We get it, Friedbergers: nothing is cool anymore, so you're the coolest MFers in the room. And you're a bro & sis, so you've got the whole bipolar, yin-and-yang, love-hate, sibling rivalry thing down pat. Now would you please cease assaulting our ears with garbage like "Automatic Husband," and go back to fighting in the backseat of your mother's minivan?

2. Animal Collective

(See: Fiery Furnaces, The.) Also, wtf is this?! I didn't think it would be possible to give Koyaanisqatsi a worse soundtrack, but I think I may have found one. Actually, kudos to Animal Collective for making music so bad that it's an adventure to listen to it.

3. The Velvet Underground

Young chain-smokers on the LES make music that sucks very, very loudly, then ride Andy Warhol's coattails to stardom before ditching him to become "consciously anti-beauty," to quote VU co-founder John Cale. Lou Reed's droning monotone officially made him, in his day, the worst frontman in rock-and-roll history -- an honor which now, of course, belongs to Chad Kreuger.

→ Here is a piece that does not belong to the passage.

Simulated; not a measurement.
{"formula": "CsCdBr3", "space_group": "P6_3/mmc", "property": "point defect", "of": {"defect": "Mn on Cd's site"}, "method": {"name": "r²SCAN+rVV10 supercell at one k-point, searched from several starting structures in PBEsol, corrected for its size, and set against HSE06's band edges", "program": "VASP 6.6.1, with our DFT code for the band edges and the permittivity, and pydefect 0.10.1 for the correction", "known_error": "Twenty-nine levels of Ti to Cu, nearly all in tetrahedral semiconductors, were 0.2 eV from measured ones on average, but both in gaps of over 3.5 eV were 0.8 too high; formation energies were 0.5 eV off for Schottky and Frenkel pairs, nearly all in halides, and a like calculation of neutral oxygen vacancies was 0.8 eV off."}, "notes": ["Charges from +3 to −3 were calculated, in a supercell of 50 atoms whose images lie 10.1 Å apart. There, at one mean-value k-point, away from Γ, VASP relaxed 41 defect structures with PBEsol, and then, with r²SCAN+rVV10, the best at each charge that the defect held. A relaxation stops, often at its first step in the second functional, once it is predicted to gain under 4 meV more in the first or 8 meV in the second, and that gain is counted. One that runs out of steps may have up to 50 meV left. The size correction (after Kumagai and Oba) uses a static permittivity of 6.8 to 10.9 by axis.", "Only the nearest neighbours are listed, so longer bonds may be left out.", "The remaining notes are on the crystal's structure and ground state.", "The gap of a halide in r²SCAN+rVV10 is typically 25 to 35% too narrow, by our tests."], "caution": "Some of these results are doubtful; see the notes after them.", "values": {"stable_charges": null, "transition_levels": null, "formation_energy_with_fermi_level_at_valence_band_top_eV": null, "formation_energy_with_fermi_level_in_mid_gap_eV": null}, "structure": {"cell": {"a": 7.637, "c": 6.656}, "sites": [["Cs", "2c", "1/3", "2/3", 0.25], ["Cd", "2a", 0, 0, 0], ["Br", "6h", 0.8321, 0.6642, 0.25]], "relaxed_in": "r²SCAN+rVV10", "starting_structure": "a measured one from the Crystallography Open Database"}, "ground_state": {"method": "r²SCAN+rVV10", "program": "our DFT code", "energy_above_hull_meV_per_atom": 0, "magnetic_order": "none"}, "notes_on_the_results": {"notes": ["The band edges are HSE06's, by our DFT code, 4.1 eV apart. Aligned by the mean electrostatic potential, HSE06's valence-band top lies 0.41 eV below r²SCAN+rVV10's, and its conduction-band bottom 0.19 eV above r²SCAN+rVV10's, whose gap is 3.51 eV with the supercell's settings. Unless it is said below, a deep level stays put while those edges move, so its depth changes by that edge's shift.", "The defect's levels aren't settled, since at a charge of −3 the whole cell rearranged. Started from the same rearrangement, the perfect supercell gains nothing that matters in PBEsol, so the rearrangement is the defect's own, and reaches too far for this cell.", "The study goes on without counting those runs of the defect, so none of the numbers below is settled. As the Fermi level rises through the gap, the defect's charge goes from +2 to +1, then 0. (+2/+1) lies 0.17 eV above the valence-band top and 3.95 eV below the conduction-band bottom. (+1/0) lies 0.84 eV above the valence-band top and 3.28 eV below the conduction-band bottom.", "At a charge of +2, with three unpaired electrons and 89% of the atoms' spin on one Mn, it has 6 Br at 2.48 Å and 2 Cd at 3.39 Å, where Cd had 6 Br at 2.78 Å and 2 Cd at 3.33 Å. At a charge of +1, with four unpaired electrons and 93% of the atoms' spin on one Mn, it has 6 Br at 2.49 to 2.66 Å and 2 Cd at 3.33 Å, where Cd had 6 Br at 2.78 Å and 2 Cd at 3.33 Å. At a charge of 0, with five unpaired electrons and 96% of the atoms' spin on one Mn, it has 6 Br at 2.70 Å and 2 Cd at 3.28 Å, where Cd had 6 Br at 2.78 Å and 2 Cd at 3.33 Å.", "Formation energy, not settled: −0.12 eV with the Fermi level in mid-gap (−1.12 eV at the valence-band top and −0.12 eV at the conduction-band bottom), under the conditions of growth that favour the defect most, with chemical potentials, counted from the elements at 0 K, of −0.63 eV for Mn and 0.00 eV for Cd, in equilibrium with solid CsMnBr₃ from the Materials Project. Where the energy is below zero, the defect would form until it had moved the Fermi level.", "At a charge of +1 the defect can capture an electron from the conduction-band bottom, which frees 3.28 eV. Its luminescence isn't settled, since its levels aren't, so these numbers are only for information. The atoms then move, by 5.2 amu^½ Å in mass-weighted distance, and give 0.75 eV to phonons, so the emission peaks at 2.53 eV. Of that relaxation, 0.28 eV is the correction for the cell's size, mostly for the ions' polarisation beyond it. The motion and its forces are only those within the cell. By the forces that set off that motion, the phonons' mean energy is 18 meV, and so the Huang–Rhys factor is 42. That makes the band 0.27 eV wide at half its height in the cold, and 0.47 eV at 300 K. The two states' parabolas cross 2.1 eV up, which is the classical barrier to capture without light. Any error in HSE06's gap passes into these energies.", "At a charge of −3 at least one starting structure didn't settle, or rearranged the whole cell, and is left out. Where Mn has a partly filled d or f shell, its levels are less sure, since r²SCAN misplaces such a shell. That near the valence-band top, and at so high a charge, (+2/+1) may not lie in the gap at all, given the error of the correction for the cell's size.", "These further numbers aren't settled. Another state at a charge of −3 isn't counted, since the whole cell rearranged. If it is counted, then by r²SCAN+rVV10's own states, at +3, +2, +1, 0, −1, −2 and −3, the uncounted state at a charge of −3 misses being stable by 0.51 eV.", "The remaining notes are on the crystal's structure and ground state.", "The crystal's relaxation began in space group P6_3mc with 10 atoms in the primitive cell, and ended within 0.03 Å of the higher symmetry of space group P6_3/mmc."]}, "run_times": {"this_property": ["Our DFT code, r²SCAN single point, 2 runs (10 atoms): 8 s (36 k-points) and 14 s (150 k-points) on 4 vCPUs (AMD EPYC).", "Our DFT code, r²SCAN single point with band energies, 2 runs (10 atoms, 36 k-points): 10 s (bands at 8 k-points) and 17 s (bands at 40 k-points) on 4 vCPUs (AMD EPYC).", "Our DFT code, HSE06 single point with band energies (10 atoms, 3×3×3 k-mesh, bands at 1 k-point): 64 s on 16 vCPUs (Intel Xeon).", "Our DFT code, r²SCAN single point with band energies (10 atoms, 80 k-points, bands at 4 k-points): 14 s on 4 vCPUs (Intel Xeon 6975P-C).", "Our DFT code, r²SCAN DFPT Γ-point phonons, permittivity and Born charges with their ground state (10 atoms, 36 k-points, further k-points of its own for the field's response): 2.8 min on 4 vCPUs (Intel Xeon Platinum 8175M).", "pydefect, finite-size charge corrections, 46 runs: 1 to 5 s each on 4 vCPUs, summing to 1.9 min.", "Its runs, timed or not, include those on the perfect crystal, and any on an element, but not those behind its hull of competing phases."]}}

The Velvet Underground made being filthy, pasty, and addicted to heroin into an art form, twelve years before Pete Doherty was even born.

4. Okkervil River

Dear Will Sheff,

Neither acoustic strumming, nor the quotidian minutiae of your life, lend themselves well to "epic" pop music. In addition, my interest in your brood, brood, brood, YELLLLL vocal stylings really peaked at "Another Radio Song;" now I find all the baying to be just a little contrived. All in all, though, Billy Boy, it's not so much that I completely hate your band's music as much as I feel that you simply don't deserve reviews as flattering as this. Have you ever thought about snorting some Pixy Stix, putting on a Dan Deacon record, and dancing for no reason? It could change your life...

Your biggest fan,

E.J.

5. Pavement

Nonsensical lyrics AND bone-rattling atonal guitar riffs? No thank you. Props to Steve Malkmus for being so literate, but did nobody tell him that part of what makes truly classic literature perpetually relevant and enjoyable is the fact that it eschews obfuscation for frankness, introverted angst for objective lyricism? Unfortunately, though they admirably captured a certain early-1990s zeitgeist, Pavement's music today sounds to me to be forced and purposefully irritating. Pavement could have been the second coming of the Modern Lovers; but instead of Jonathan Richman's achingly straightforward lyrics, Malkmus penned such gems as "It took a giant ramrod / to raze the demon settlement." [settlement? sediment?...whatever, who gives a damn?]

Image courtesy of Rough Trade Records (www.roughtraderecords.com)

Comments

  • hahha
    hahha posted on Nov 23 - 2007 05:23:17 PM

    this is a joke... your taste in music is severely flawed thats all

  • pamela
    pamela posted on Jan 15 - 2008 01:42:36 AM

    you obviously do not know good music.